Since Indiana took its first dramatic steps away from treating K-12 education as a public good, an entire generation of children has progressed through our state’s education system. Over those 15 years, special interest groups have spent enormous amounts of money to transform our legislature.
Once upon a time, lawmakers pretended our subversive voucher system was intended to empower lower- and middle-class parents who lived in poorly performing school districts. Today, that pretense has been dropped entirely. Instead, our General Assembly gladly takes taxpayer money that was once set aside for a public education system and instead uses large portions of it to line the pockets of wealthy families and allow private schools to raise their tuitions.
Wait. To allow private schools to raise their tuitions?

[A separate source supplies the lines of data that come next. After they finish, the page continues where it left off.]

Relaxed point defects in SrCaGa4O8 (P21/c)

Each is one defect in a periodic cell, named by the atoms that it adds and removes. Nearby atoms may have rearranged, and its site needn't be the most stable one. Unless it was free, the lattice is the bulk crystal's, which may come from another functional.

One O vacancy (Ca8Ga32O63Sr8, charge +2), loosely relaxed in r2SCAN:
111
Lattice="8.1509 -8.8885 0.4949 -8.1509 -8.8885 -0.4949 7.8795 0 -10.1745" pbc="T T T"
O 5.633 -14.09 -9.844
O 3.829 -10.206 -9.799
O 6.149 -8.248 -9.818
O 5.768 -5.284 -9.841
O 6.376 -2.351 -9.669
O 6.619 -11.189 -9.565
O 11.962 -9.477 -9.482
O 14.663 -8.22 -9.356
Ga 2.093 -9.741 -9.348
Ga 5.494 -9.83 -9.078
Ga 10.175 -9.563 -8.926
Ga 6.486 -12.842 -8.791
Ca 7.813 -6.887 -8.817
Ga 6.418 -3.939 -8.754
Ca 8.019 -15.812 -8.686
Ga 9.821 -12.769 -8.709
Ga 13.673 -9.681 -8.749
Sr 4.123 -6.88 -8.718
Ga 9.738 -3.916 -8.684
O 8.166 -13.522 -8.409
O 1.878 -8.124 -8.44
O 1.543 -11.153 -8.306
Sr 12.312 -6.94 -8.295
O 8.082 -4.609 -8.283
O 2.744 -13.844 -8.199
O 2.748 -4.93 -8.143
O 9.867 -11.078 -7.913
O 9.92 -8.016 -7.944
O 4.924 -9.334 -7.379
O 6.248 -15.601 -7.189
O 5.83 -12.577 -7.064
O -0.374 -9.25 -7.072
O 6.187 -6.711 -7.129
O 13.17 -9.289 -6.973
O 5.741 -3.668 -7.038
Ga -1.968 -8.381 -6.837
Sr 3.616 -11.309 -6.744
Ga 1.223 -8.408 -6.706
Sr 3.614 -2.28 -6.67
Ca -0.179 -11.532 -6.647
O 7.691 -9.205 -6.631
Ga 2.216 -14.311 -6.479
Ga 2.22 -5.397 -6.426
Ga 6.079 -8.388 -6.301
Ga 5.602 -14.196 -6.182
Ca 8.005 -11.447 -6.204
Ga 9.278 -8.359 -6.223
Ga 5.567 -5.291 -6.137
O 1.007 -6.722 -5.999
O 3.881 -14.807 -5.843
O 1.576 -12.753 -5.653
O 3.857 -5.873 -5.724
O 1.566 -3.815 -5.692
O 2.123 -9.598 -5.634
O 9.146 -6.694 -5.472
O 10.107 -9.583 -5.116
O -2.109 -8.097 -5.005
O 6.299 -13.937 -4.488
O -1.214 -11.028 -4.539
O 5.806 -8.228 -4.488
O 6.338 -4.985 -4.483
O 4.03 -11.86 -4.351
O 4.002 -2.908 -4.291
O 6.903 -11.064 -4.177
Ga 2.341 -12.528 -3.971
Ca -0.167 -6.244 -4.029
Ga 2.284 -3.589 -4.004
Ga 1.876 -9.523 -3.86
Ga -1.406 -9.331 -3.853
Ga 5.689 -12.366 -3.702
Ga 5.667 -3.443 -3.686
Sr 4.275 -15.439 -3.468
Ca 8.088 -6.133 -3.53
Ga 6.713 -9.41 -3.417
Sr 4.312 -6.575 -3.381
Ga 9.858 -9.409 -3.313
O -5.202 -8.523 -3.286
O 0.304 -8.614 -3.18
O 2.097 -14.151 -3.093
O 2.122 -5.231 -3.123
O 1.696 -11.124 -2.958
O 1.587 -2.199 -3.005
O 8.283 -8.455 -2.839
O 2.929 -8.519 -2.663
O -1.858 -6.68 -2.363
O -2.222 -9.627 -2.211
O 5.141 -12.818 -1.985
O -0.274 -4.365 -1.974
O 5.117 -3.997 -1.994
Sr -4.448 -10.955 -1.943
O -0.259 -13.163 -1.847
O 6.326 -6.643 -1.835
O 6.304 -9.656 -1.61
Ga -5.835 -8.004 -1.624
Ga -1.906 -13.893 -1.454
Ga 1.489 -8.178 -1.547
Ga -1.927 -5.028 -1.479
Ga 1.362 -13.913 -1.389
Ca -0.181 -10.933 -1.419
Sr 3.819 -10.818 -1.374
Ga 1.372 -4.996 -1.434
Ga -2.524 -8.029 -1.296
Ca -0.005 -2.177 -1.289
Ga 7.156 -8.044 -0.995
O -4.247 -7.367 -0.959
O 0.871 -15.704 -0.899
O -6.564 -9.534 -0.855
O 1.234 -6.647 -0.633
O 1.385 -9.584 -0.374
O 2.295 -12.743 -0.335
O 2.046 -3.687 -0.333

One Sr vacancy (Ca8Ga32O64Sr7, charge -2), relaxed in r2SCAN:
111
Lattice="8.1509 -8.8885 0.4949 -8.1509 -8.8885 -0.4949 7.8795 0 -10.1745" pbc="T T T"
O 6.393 -8.431 -9.972
O 3.864 -10.153 -9.855
O 6.027 -5.312 -9.853
O 5.679 -14.108 -9.844
O 6.668 -2.293 -9.55
O 6.625 -11.2 -9.531
Ga 2.153 -9.661 -9.358
O 14.349 -8.299 -9.338
O 11.97 -10.293 -9.238
Ga 5.498 -9.789 -9.095
Ca 7.94 -15.893 -8.88
Ca 7.681 -6.833 -8.937
Ga 6.554 -12.862 -8.794
Ga 10.231 -9.727 -8.847
Ga 6.539 -3.952 -8.762
Ga 9.83 -12.81 -8.69
Ga 9.816 -3.862 -8.663
Ga 13.642 -9.857 -8.594
O 8.196 -13.64 -8.452
O 1.672 -8.131 -8.478
O 1.624 -11.095 -8.304
Sr 12.286 -6.869 -8.257
O 8.196 -4.581 -8.179
O 2.825 -13.761 -8.13
O 2.873 -4.715 -8.077
O 9.601 -11.132 -7.857
O 10.03 -8.117 -7.942
O 5.051 -9.51 -7.34
O 6.246 -15.648 -7.179
O 6.318 -6.728 -7.086
O 5.807 -3.683 -7.065
O 5.892 -12.633 -7.049
O 13.101 -9.356 -6.896
O -0.443 -9.285 -6.932
Ga -2.046 -8.414 -6.806
Sr 3.571 -2.463 -6.772
Ca -0.187 -11.559 -6.695
Sr 3.638 -11.324 -6.694
Ga 1.195 -8.438 -6.72
O 7.711 -9.214 -6.466
Ga 2.274 -5.442 -6.516
Ga 2.246 -14.29 -6.441
Ga 6.069 -8.38 -6.33
Ca 7.97 -11.469 -6.159
Ga 9.331 -8.398 -6.228
Ga 5.566 -5.331 -6.206
Ga 5.651 -14.239 -6.149
O 1.076 -6.74 -6.007
O 3.907 -14.742 -5.771
O 1.564 -12.729 -5.675
O 1.502 -3.895 -5.68
O 2.152 -9.601 -5.649
O 3.862 -5.703 -5.622
O 9.245 -6.73 -5.459
O 10.217 -9.657 -5.202
O -2.446 -8.203 -5.034
O -1.285 -11.093 -4.658
O 6.351 -13.978 -4.456
O 5.661 -8.231 -4.533
O 6.363 -5.052 -4.512
O 3.991 -11.907 -4.28
O 3.987 -2.929 -4.319
O 6.836 -11.106 -4.144
Ga 2.241 -12.472 -3.972
Ga -1.5 -9.386 -3.994
Ca -0.017 -6.296 -3.994
Ga 2.275 -3.614 -4.034
Ga 1.751 -9.41 -3.873
Ga 5.665 -12.428 -3.675
Ga 5.652 -3.511 -3.744
O 0.128 -8.588 -3.63
Ga 6.617 -9.4 -3.503
Ca 8.085 -6.325 -3.494
Ga 9.863 -9.451 -3.419
O -5.316 -8.465 -3.364
Sr 4.29 -6.494 -3.382
Sr 4.281 -15.415 -3.344
O 2.005 -14.083 -3.089
O 8.242 -8.617 -3.128
O 2.089 -5.204 -3.078
O 1.615 -11.051 -2.983
O 1.609 -2.207 -3.026
O 2.873 -8.422 -2.797
O -1.683 -6.647 -2.362
O -2.213 -9.626 -2.282
O 5.133 -12.906 -1.964
Sr -4.43 -10.888 -2.001
O 5.094 -4.022 -2.036
O -0.24 -4.134 -1.86
O 6.389 -6.615 -1.846
O -0.288 -12.985 -1.715
O 5.958 -9.645 -1.749
Ga -5.8 -7.916 -1.64
Ga -1.889 -13.849 -1.462
Ga -1.823 -5.02 -1.472
Ga 1.332 -13.803 -1.352
Sr 3.713 -10.937 -1.435
Ga 1.373 -4.891 -1.381
Ca -0.058 -1.868 -1.382
Ca -0.141 -10.663 -1.314
Ga -2.431 -8.003 -1.318
O -4.121 -7.303 -1.265
Ga 2.342 -7.91 -1.094
O -6.485 -9.483 -0.885
Ga 5.759 -8.029 -0.849
O 1.094 -15.521 -0.749
O 1.204 -6.556 -0.626
O 4.03 -7.438 -0.484
O 1.672 -9.488 -0.375
O 2.257 -12.612 -0.315
O 2.211 -3.672 -0.291

One Sr vacancy (Ca8Ga32O64Sr7, charge -1, atomic moments summing to 0.9 μB), loosely relaxed in r2SCAN:
111
Lattice="8.1509 -8.8885 0.4949 -8.1509 -8.8885 -0.4949 7.8795 0 -10.1745" pbc="T T T"
O 6.393 -8.425 -9.965
O 3.864 -10.124 -9.852
O 6.014 -5.319 -9.862
O 5.683 -14.112 -9.843
O 6.659 -2.301 -9.551
O 6.626 -11.199 -9.536
Ga 2.146 -9.665 -9.348
O 14.351 -8.301 -9.336
O 11.969 -10.302 -9.232
Ga 5.506 -9.791 -9.09
Ca 7.919 -15.882 -8.872
Ca 7.716 -6.852 -8.925
Ga 6.544 -12.859 -8.794
Ga 10.236 -9.723 -8.848
Ga 6.533 -3.954 -8.762
Ga 9.808 -12.794 -8.708
Ga 9.812 -3.864 -8.667
Ga 13.64 -9.856 -8.595
O 1.664 -8.126 -8.478
O 8.19 -13.631 -8.442
O 1.618 -11.1 -8.303
Sr 12.285 -6.866 -8.26
O 8.189 -4.594 -8.201
O 2.816 -13.762 -8.135
O 2.855 -4.698 -8.079
O 10.022 -8.114 -7.945
O 9.605 -11.131 -7.85
O 5.075 -9.518 -7.331
O 6.246 -15.646 -7.178
O 5.887 -12.628 -7.05
O 6.324 -6.736 -7.087
O 5.803 -3.692 -7.069
O 13.103 -9.354 -6.896
O -0.441 -9.279 -6.927
Ga -2.05 -8.408 -6.806
Sr 3.588 -2.447 -6.766
Ca -0.189 -11.558 -6.689
Sr 3.636 -11.324 -6.69
Ga 1.195 -8.432 -6.711
O 7.728 -9.219 -6.451
Ga 2.268 -5.439 -6.506
Ga 2.245 -14.285 -6.444
Ga 6.082 -8.383 -6.316
Ga 5.653 -14.235 -6.154
Ca 7.952 -11.485 -6.165
Ga 9.343 -8.385 -6.226
Ga 5.578 -5.335 -6.202
O 1.069 -6.732 -6.011
O 3.907 -14.739 -5.78
O 1.564 -12.725 -5.676
O 2.159 -9.593 -5.65
O 1.51 -3.883 -5.689
O 3.866 -5.709 -5.636
O 9.243 -6.723 -5.456
O 10.237 -9.632 -5.189
O -2.454 -8.203 -5.033
O -1.292 -11.094 -4.662
O 6.352 -13.973 -4.458
O 5.684 -8.225 -4.522
O 6.36 -5.051 -4.511
O 3.992 -11.905 -4.281
O 3.986 -2.931 -4.323
O 6.849 -11.103 -4.137
Ga 2.242 -12.471 -3.974
Ga -1.499 -9.388 -4.003
Ca -0.021 -6.301 -3.999
Ga 2.276 -3.612 -4.035
Ga 1.752 -9.411 -3.874
Ga 5.667 -12.421 -3.68
Ga 5.651 -3.511 -3.739
O 0.126 -8.588 -3.635
Ga 6.632 -9.4 -3.489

Well, yes, that’s what some experts predicted would happen, and it’s certainly what appears to have happened as a result of Indiana turning its back on public schools to adopt the dogma of ‘the funds follow the child.’
A Story in Charts
The following charts demonstrate tuition growth rates at 71 of the largest private schools in Indiana. Together, these entities account for 43.3% of the students currently attending accredited private schools in our state.
Why 71? Because I’m just one guy, doing this in what free time I have after working full-time and doing my best at being a good dad and husband. Searching for historic tuition information is extremely time consuming and I had to set a cut-off somewhere. I decided to do my best to track down data for each of the 109 private schools that currently enroll more than 300 students. I was able to find it for 71 of them.

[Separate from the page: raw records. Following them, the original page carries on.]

Relaxed structures: amorphous SiO2/HfO2 with an oxide layer of 75% Pa and 25% Zr

Each slab has the added oxide between SiO2 below and HfO2 above. Learned potentials melted, quenched and relaxed it. DFT then relaxed only its middle, for up to 12 steps.

A slab (Hf24O115Pa6Si24Zr2), relaxed in r2SCAN:
171
Lattice="10.5 0 0 0 10.5 0 0 0 30" pbc="T T F"
O 3.78 10.468 5.294
O 1.109 0.936 5.372
O 9.047 0.356 5.583
O 6.567 9.819 5.552
O 8.426 7.992 5.711
Si 2.573 0.771 6.053
Si 8.095 9.594 6.085
Si 10.237 1.318 6.207
O 10.096 2.97 6.218
O 6.473 6.124 6.209
Si 5.128 10.182 6.218
O 3.135 2.263 6.392
O 8.878 5.301 6.456
Si 7.968 6.648 6.566
O 5.051 3.951 6.737
O 5.435 1.147 6.9
O 4.681 8.892 7.103
Si 4.541 2.48 7.188
Si 9.962 4.317 7.18
Si 5.628 5.337 7.36
O 0.673 5.413 7.459
O 2.347 10.496 7.489
O 8.275 9.634 7.697
O 10.433 0.871 7.762
O 2.32 7.533 7.878
O 4.578 6.407 7.968
O 7.896 7.128 8.136
Si 3.906 7.888 8.117
O 10.276 7.886 8.341
Si 0.96 6.769 8.353
Si 1.273 0.52 8.593
O 9.624 3.639 8.627
O 6.603 4.826 8.559
Si 8.754 8.41 8.649
O 4.354 2.448 8.794
O 1.79 1.994 9.086
O 3.854 8.302 9.665
Si 3.174 2.146 9.906
O 6.894 2.49 9.899
O 1.506 6.706 9.947
O 1.052 10.146 9.92
Si 6.788 4.137 10.002
Si 9.58 3.709 10.23
O 8.75 8.719 10.201
O 8.258 4.594 10.594
O 9.323 2.164 10.745
Si 2.782 7.499 10.654
O 3.217 0.771 10.836
O 0.426 4.373 10.833
O 2.92 3.367 10.98
O 5.61 4.461 11.024
Si 7.771 1.757 11.051
O 7.472 0.187 11.196
Si 1.984 10.243 11.275
O 3.648 6.455 11.482
Si 8.038 9.203 11.549
O 2.334 8.722 11.633
O 6.912 8.069 11.845
Si 1.565 3.848 11.87
Zr 4.345 4.918 12.449
O 7.385 2.477 12.47
O 1.193 0.246 12.608
O 0.707 2.712 12.614
O 8.969 9.269 12.873
O 2.34 4.673 12.994
Si 6.183 7.651 13.217
O 4.949 8.669 13.337
O 5.717 6.128 13.438
Si 0.53 1.41 13.505
O 4.735 3.132 13.781
O 4.08 0.529 14.07
O 9.558 1.142 14.128
Pa 6.813 2.607 14.434
O 7.043 0.432 14.508
O 7.197 7.901 14.514
Si 4.219 9.471 14.496
O 2.723 8.929 14.716
O 1.301 1.789 14.916
Pa 8.611 9.743 14.926
Pa 3.448 2.046 15.318
O 8.891 5.469 15.301
O 6.16 4.523 15.494
O 0.011 9.84 15.839
O 8.444 2.863 15.885
Zr 7.215 6.257 15.859
O 5.063 9.409 15.9
O 0.925 6.98 16.029
O 5.477 2.08 16.139
O 3.447 3.75 16.601
Pa 1.785 8.785 16.577
Pa 10.05 1.977 16.734
Hf 10.137 5.795 16.8
O 2.734 0.501 16.867
O 0.406 3.87 16.896
O 8.747 7.394 16.956
O 8.501 0.505 17.105
O 3.553 7.71 17.155
Hf 5.555 3.822 17.308
Si 4.913 8.568 17.297
O 6.249 7.659 17.452
O 7.222 5.017 17.637
O 4.571 9.646 18.539
O 1.268 2.063 18.573
Pa 2.48 4.101 18.624
O 4.544 5.094 18.591
O 1.434 5.824 18.58
O 6.553 2.735 18.715
O 1.63 9.374 18.714
O 3.91 2.34 18.834
O 9.417 5.73 18.84
O 9.172 2.363 18.886
Hf 8.148 7.574 18.898
O 9.433 9.316 18.946
Hf 2.713 0.566 18.994
Hf 8.09 0.402 19.201
Hf 7.871 4.258 19.439
O 7.03 9.111 19.551
O 7.014 6.227 19.914
Hf 0.099 2.268 20.421
Hf 5.276 2.409 20.403
O 1.237 4.01 20.415
Hf 0.254 5.925 20.437
Hf 0.327 9.204 20.426
O 6.491 0.783 20.456
Hf 5.174 5.745 20.454
Hf 5.304 9.473 20.45
O 1.304 0.581 20.59
O 1.336 7.537 20.712
O 3.96 0.537 20.785
O 6.443 4.028 20.842
O 9.28 7.526 20.794
O 4.45 7.617 20.797
O 9.237 0.624 20.856
O 3.887 4.097 20.88
O 9.273 4.055 20.917
O 5.161 2.324 22.543
O 10.408 2.323 22.538
O 5.16 5.825 22.544
O 10.411 5.819 22.536
O 5.163 9.32 22.542
O 10.41 9.32 22.537
O 2.635 2.326 22.739
O 7.881 2.324 22.731
O 2.633 5.827 22.738
O 7.883 5.827 22.73
O 2.633 9.328 22.739
O 7.885 9.324 22.732
Hf 3.749 0.576 23.031
Hf 8.998 0.576 23.019
Hf 3.749 4.078 23.028
Hf 8.998 4.075 23.017
Hf 3.747 7.578 23.03
Hf 8.999 7.575 23.018
Hf 1.162 2.325 24.124
Hf 6.415 2.323 24.125
Hf 1.161 5.823 24.124
Hf 6.416 5.825 24.125
Hf 1.16 9.324 24.125
Hf 6.417 9.322 24.125
O 5.123 0.574 24.5
O 7.564 0.574 24.547
O 10.369 0.575 24.492
O 5.121 4.078 24.5
O 7.562 4.075 24.544
O 10.368 4.076 24.492
O 5.121 7.58 24.5
O 7.564 7.573 24.548
O 10.367 7.575 24.492
O 2.309 0.576 24.555
O 2.309 4.075 24.552
O 2.307 7.575 24.553

A slab (Hf24O115Pa6Si24Zr2), relaxed in r2SCAN:
171
Lattice="10.5 0 0 0 10.5 0 0 0 30" pbc="T T F"
O 0.8 4.905 5.318
O 2.121 7.28 5.302
O 3.674 9.359 5.608
O 4.831 1.484 5.712
O 0.813 2.128 5.664
O 10.127 7.461 5.673
O 3.021 3.514 5.779
Si 0.868 6.426 5.886
O 6.137 9.443 5.943
Si 1.425 3.586 6.067
O 0.05 10.174 6.077
Si 4.831 10.38 6.186
Si 3.241 7.932 6.274
Si 4.372 2.923 6.468
O 5.405 4.219 6.452
O 4.287 6.705 6.459
Si 9.913 8.779 6.627
O 6.742 6.724 6.695
Si 0.687 0.964 6.814
Si 6.857 8.357 6.939
O 8.355 8.876 6.857
Si 5.452 5.758 7.066
O 1.055 6.288 7.505
O 2.126 0.716 7.556
O 1.073 3.748 7.642
O 2.691 8.242 7.792
O 4.603 10.493 7.778
O 10.264 1.556 8.037
O 4.023 2.496 8.011
O 0.096 8.623 8.089
Si 3.498 0.993 8.409
Si 1.317 7.613 8.395
O 6.269 8.581 8.425
O 5.309 5.519 8.672
Si 0.381 2.865 8.797
O 9.685 3.72 9.513
O 8.682 8.341 9.695
Si 7.079 8.461 9.839
O 3.525 0.731 10.005
O 0.939 7.411 9.959
O 1.243 2.312 10.054
Si 5.369 5.987 10.202
O 6.484 7.088 10.46
Si 9.879 7.571 10.492
O 9.286 6.074 10.58
O 3.805 6.264 10.668
Si 9.701 4.576 10.886
O 6.769 9.685 10.858
O 3.156 3.6 11.023
O 5.511 4.758 11.309
Si 1.66 3.138 11.377
O 0.746 4.51 11.458
Si 3.465 0.304 11.581
Si 3.894 4.905 11.61
O 9.948 8.247 11.939
O 4.414 9.51 11.913
O 8.737 4.009 12.044
O 1.932 10.499 11.96
Si 5.993 9.521 12.28
O 3.997 1.43 12.657
O 9.477 0.721 12.846
O 1.392 2.582 12.889
O 6.492 8.115 12.909
O 3.254 5.117 13.063
O 6.318 0.228 13.352
Hf 0.875 0.456 13.55
Si 10.235 7.882 13.488
Si 8.24 4.312 13.564
O 0.287 6.352 13.565
O 7.548 5.758 13.687
O 7.205 3.113 13.924
Si 7.327 7.321 14.044
O 0.645 9.055 14.086
Pa 8.101 1.178 14.236
Pa 1.526 4.737 14.186
O 8.797 7.968 14.268
Zr 4.223 1.484 14.633
O 9.561 4.033 14.561
O 2.447 0.58 14.931
O 3.275 3.234 15.113
O 2.279 6.369 15.213
O 9.968 1.214 15.352
O 6.434 7.529 15.374
O 7.683 10.2 15.794
O 4.659 10.387 16.029
O 1.21 4.034 16.353
O 7.966 2.327 16.566
O 5.126 2.353 16.57
Si 2.766 6.735 16.687
Pa 9.734 3.489 16.818
O 3.574 8.15 16.758
O 0.702 9.734 16.819
Zr 2.67 10.092 16.813
O 8.475 5.232 16.903
Pa 5.989 8.825 16.933
Hf 3.434 3.352 17.144
O 3.767 5.504 17.138
Pa 9.28 10.341 17.282
O 2.513 1.573 17.613
O 1.508 6.807 17.705
O 8.168 8.335 17.656
O 5.96 6.807 17.9
Hf 6.58 2.295 18.046
O 10.327 1.856 18.078
O 7.277 0.42 18.405
Pa 8.024 6.326 18.598
O 5.187 3.762 18.678
O 5.458 9.23 18.906
O 2.508 9.759 18.947
O 10.144 5.016 19.021
O 2.651 4.471 19.145
Hf 4.638 5.726 19.076
O 7.975 3.444 19.169
O 10.107 10.094 19.252
Hf 1.345 0.945 19.373
Hf 1.369 6.121 19.538
O 6.419 5.692 20.005
O 3.35 7.018 19.957
O 8.898 7.353 20.15
O 3.057 1.697 20.196
O 6.097 1.833 20.21
Hf 6.274 10.362 20.348
O 0.661 2.391 20.64
Hf 9.768 3.792 20.608
O 1.012 7.708 20.675
Hf 2.831 8.88 20.725
Hf 6.359 3.779 20.771
Hf 2.644 3.394 20.889
Hf 9.845 8.944 20.863
O 4.459 4.487 21.209
O 1.005 4.849 21.259
O 4.519 9.932 21.304
O 8.052 10.001 21.251
O 1.179 10.143 21.274
O 8.123 4.556 21.418
O 2.802 3.542 22.944
O 6.299 3.544 22.946
O 9.8 3.539 22.948
O 2.801 8.79 22.96
O 6.299 8.792 22.96
O 9.8 8.788 22.958
O 2.801 0.817 23.147
O 6.304 0.817 23.149
O 2.8 6.069 23.144
O 6.306 6.069 23.149
O 9.803 6.067 23.145
O 9.801 0.811 23.152
Hf 1.052 4.954 23.43
Hf 4.552 4.957 23.43
Hf 8.054 4.954 23.433
Hf 1.053 10.202 23.443
Hf 4.551 10.204 23.443
Hf 8.05 10.202 23.445
Hf 2.803 2.293 24.529
Hf 6.302 2.292 24.53
Hf 9.802 2.288 24.532
Hf 2.802 7.535 24.539
Hf 6.304 7.537 24.541
Hf 9.803 7.535 24.539
O 1.054 3.583 24.9
O 4.548 3.585 24.9
O 8.048 3.581 24.902
O 1.052 8.83 24.915
O 4.551 8.83 24.915
O 8.047 8.829 24.916
O 1.052 1.144 24.961
O 4.552 1.145 24.96
O 8.052 1.143 24.965
O 1.051 6.388 24.96
O 4.552 6.39 24.959
O 8.057 6.388 24.963

A slab (Hf24O115Pa6Si24Zr2), relaxed in r2SCAN:
171
Lattice="10.5 0 0 0 10.5 0 0 0 30" pbc="T T F"
O 8.537 1.519 5.436
O 7.318 6.586 5.538
O 7.627 9.33 5.472
O 8.149 4.062 5.711
O 9.685 7.836 5.668
O 0.241 3.421 5.779
O 1.026 5.926 5.942
Si 9.214 2.897 6.095
O 5.529 4.662 6.083
Si 8.112 7.9 6.102
Si 7.677 0.293 6.167
O 2.837 4.144 6.33
Si 7.079 5.138 6.272
Si 0.442 7.311 6.521
O 6.146 0.677 6.6
Si 1.261 4.443 6.58
O 1.574 8.473 6.787
Si 4.309 4.074 7.008
O 4.557 2.524 7.321
O 8.451 0.153 7.584
O 9.367 2.627 7.693
O 7.882 7.853 7.723
Si 5.653 1.527 7.919
O 7.405 5.312 7.864
O 10.353 6.924 7.971
O 3.285 7.091 8.084
O 0.984 4.418 8.199
Si 2.449 8.462 8.17
O 4.376 4.827 8.443
Si 8.473 1.536 8.453
O 7.002 2.208 8.523
O 3.362 9.729 8.518
Si 7.291 6.694 8.712
O 5.745 7.101 8.861
Si 4.351 6.326 9.019
O 5.327 0.482 9.06
O 1.467 8.408 9.449
Si 0.272 7.33 9.535
Si 0.868 4.458 9.807
Si 4.029 10.453 9.821
O 8.724 1.115 9.995
O 0.945 6.027 10.225
O 7.897 6.465 10.168
O 3.305 1.32 10.342
O 2.147 3.668 10.346
O 10.031 3.926 10.534
O 9.749 8.046 10.561
O 4.21 6.208 10.658
O 7.244 8.956 11.008
O 4.209 9.352 10.993
Si 8.266 7.739 11.129
Si 7.682 1.449 11.215
Si 3.136 2.705 11.154
O 6.149 0.966 11.418
O 7.756 3.038 11.448
O 4.462 3.626 11.469
Si 9.211 3.608 11.908
Si 4.69 5.141 11.983
Zr 3.492 7.746 12.175
O 8.25 0.588 12.514
O 6.211 5.392 12.485
O 2.478 2.342 12.565
O 9.941 2.437 12.74
O 8.064 7.301 12.686
O 1.739 8.438 12.669
O 8.838 4.891 12.824
Pa 6.322 9.814 12.8
O 3.634 5.846 12.958
Si 7.596 5.838 13.275
O 4.968 8.316 13.31
O 2.643 0.058 13.897
Si 2.438 1.65 13.991
Si 1.633 9.276 14.053
O 0.149 9.886 14.3
Pa 9.373 1.071 14.363
O 5.515 0.601 14.457
O 7.699 9.736 14.561
O 1.024 1.966 14.709
O 7.439 5.988 14.879
O 3.522 2.336 14.97
O 9.01 3.03 15.1
O 2.241 8.285 15.176
Si 4.989 1.813 15.423
O 6.004 3.043 15.491
O 1.059 5.148 15.543
O 7.772 1.199 16.346
Pa 0.557 3.393 16.361
O 5.777 8.093 16.392
Pa 6.745 9.937 16.506
Hf 7.643 3.263 16.644
Hf 7.181 6.694 16.746
Pa 1.944 6.782 16.681
O 3.502 5.157 16.814
O 4.877 1.013 16.852
O 10.242 1.614 16.928
O 9.346 4.56 17.014
O 8.281 8.372 16.963
O 0.458 7.998 17.23
O 6.562 4.869 17.352
O 3.243 2.915 18.539
Pa 4.561 4.781 18.522
O 0.913 5.823 18.485
O 3.216 6.931 18.578
Hf 9.581 8.542 18.638
O 8.416 10.287 18.578
O 5.811 2.835 18.664
O 8.406 2.99 18.666
O 8.599 6.529 18.661
O 5.878 6.843 18.706
O 3.266 9.977 18.725
O 5.827 9.973 18.726
O 0.504 3.121 18.78
O 0.422 10.148 18.84
Hf 4.425 1.252 18.929
Hf 9.758 1.335 19.034
Hf 9.663 4.795 19.079
Hf 4.459 8.399 19.234
Zr 1.944 3.07 20.249
Hf 1.829 6.542 20.245
Hf 7.062 3.029 20.267
O 3.044 4.843 20.25
Hf 7.186 6.599 20.268
O 8.241 8.386 20.324
Hf 1.844 10.027 20.252
Hf 7.169 10.126 20.288
O 2.986 1.282 20.453
O 5.717 4.803 20.545
O 8.221 4.793 20.521
O 0.451 8.135 20.456
O 8.275 1.342 20.56
O 5.684 1.269 20.669
O 0.476 1.355 20.717
O 3.018 8.303 20.662
O 0.467 4.857 20.763
O 5.751 8.336 20.781
O 1.601 3.048 22.382
O 6.848 3.053 22.362
O 1.599 6.553 22.385
O 6.846 6.557 22.364
O 1.6 10.055 22.384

Let’s start by looking at how much our General Assembly has increased spending on K-12 public education over the past fifteen years, as represented by the blue bar. The orange dotted line shows total inflation over the same time period.
That’s right. Our state, which currently ranks 38th in K-12 spending BEFORE removing the amount spent on private school vouchers, hasn’t even kept public school funding abreast of inflation. Spending on public K-12 increased at a cumulative rate of 41.58%, while inflation over the same period came to 43.87%.
And if we were talking solely about traditional public schools, it would be even worse. The blue bar represents the combination of spending on both traditional public schools and charter schools. Considering our General Assembly has aggressively pushed for increased funding to loosely overseen charter schools over the past 15 years, funding for traditional public schools has lagged even further behind inflation than shown.
For the next chart, let’s add the private schools with tuition rate growth that’s less than the increase to public school funding.
That’s not a mistake. Out of 71 schools, only 5 have tuition growth of a lower percentage than the increase in public school funding.
Let’s go ahead and add the private schools with tuition growth rates that fell short of doubling over the past 15 years.
Next, we’ve got to zoom out a bit to fit in those with cumulative tuition growth rates between 100% - 150%.
And then one more zoom out to add in the three schools with the highest cumulative growth rates.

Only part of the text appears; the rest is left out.